An inferno at a three-story clothing store in the southern Philippines early Wednesday killed 17 employees, all women who were sleeping on the top floor, police said.
Three women managed to dash out of a burning room and groped their way down three floors in darkness but found that the main steel door in the building in downtown Butuan city was locked, police investigator Jonathan Basil said.
Bystanders used a hydraulic car jack to pry open the gate and pulled the three screaming women out from the burning lobby, Basil said.
“The women kept on pounding the hot steel gate while yelling for help,” Basil told The Associated Press by telephone, adding that the employee who kept the door key perished in the room upstairs.
Mylene Tulo, one of three who escaped, said she woke up as the fire spread rapidly in the third-floor room where they slept.
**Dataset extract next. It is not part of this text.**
DFT results

Calculations on Ba<sub>3</sub>Ge<sub>2</sub>N<sub>2</sub> (P2<sub>1</sub>/m) (DFT-r2SCAN optimised structure, b<sub>0</sub> < a<sub>0</sub> < c<sub>0</sub>) with HSE06 (remark: without dispersion, so weakly bound layers or chains may lie too far apart) yield a ρ<sub>0λ</sub> from the directionally averaged conductivity in the constant-mean-free-path approximation of 56.9 ×10⁻¹⁶ Ω m².
Calculations on HfRh3B (Pm-3m) (r2SCAN structure) with r²SCAN (remark: its Fermi surface is small, so slight doping could change this greatly; it has a gap, or nearly one, in some functional, so may be no metal) yield a product of bulk resistivity and electron mean free path, ρ₀λ, for constant mean free path of 646 ×10⁻¹⁶ Ω m².
Calculations on InMg (P4/mmm) (r2SCAN-optimized geometry) with LAK yield a (ρ₀λ)_a, constant mean free path of 7.86 ×10⁻¹⁶ Ω m², a c-axis ρ₀λ figure of merit in the constant-mean-free-path approximation of 8.58 ×10⁻¹⁶ Ω m² and a ρ<sub>0λ</sub> from the directionally averaged conductivity in the constant-mean-free-path approximation of 8.09 ×10⁻¹⁶ Ω m².
Calculations on Ta5Ge3B (P63/mcm) (r2SCAN structure) with LAK yield a (ρ₀λ)_a, constant mean free path of 19.4 ×10⁻¹⁶ Ω m², a c-axis ρ₀λ figure of merit in the constant-mean-free-path approximation of 12.4 ×10⁻¹⁶ Ω m² and a ρ<sub>0λ</sub> from the directionally averaged conductivity in the constant-mean-free-path approximation of 16.3 ×10⁻¹⁶ Ω m².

She managed to dash out with two colleagues. All three sustained minor burns on their arms.
“We wanted to rouse others from sleep, but the fire was already too strong,” a stunned Tulo said.
Investigators were trying to determine what sparked the fire, which broke out at 3:55 a.m. and raged for five hours, city police chief Pedro Obaldo said.
Many stores in the Philippines allow their employees to sleep over, especially those from faraway homes.
Relatives and friends failed to identify any of the 17 badly burned bodies at a funeral home and were asked to bring dental records or anything that could help authorities establish the identities of the dead.
The building in Agusan del Norte province in the southern Mindanao region was a theater before being turned into a commercial center with several stores, including the Novo Jeans and Shirts, where the victims died.
A lack of firefighting equipment and personnel coupled with safety violations has resulted in major fire disasters in the Philippines, especially in shantytowns. Butuan is a city of more than 300,000 about 790 kilometers (500 miles) southeast of Manila.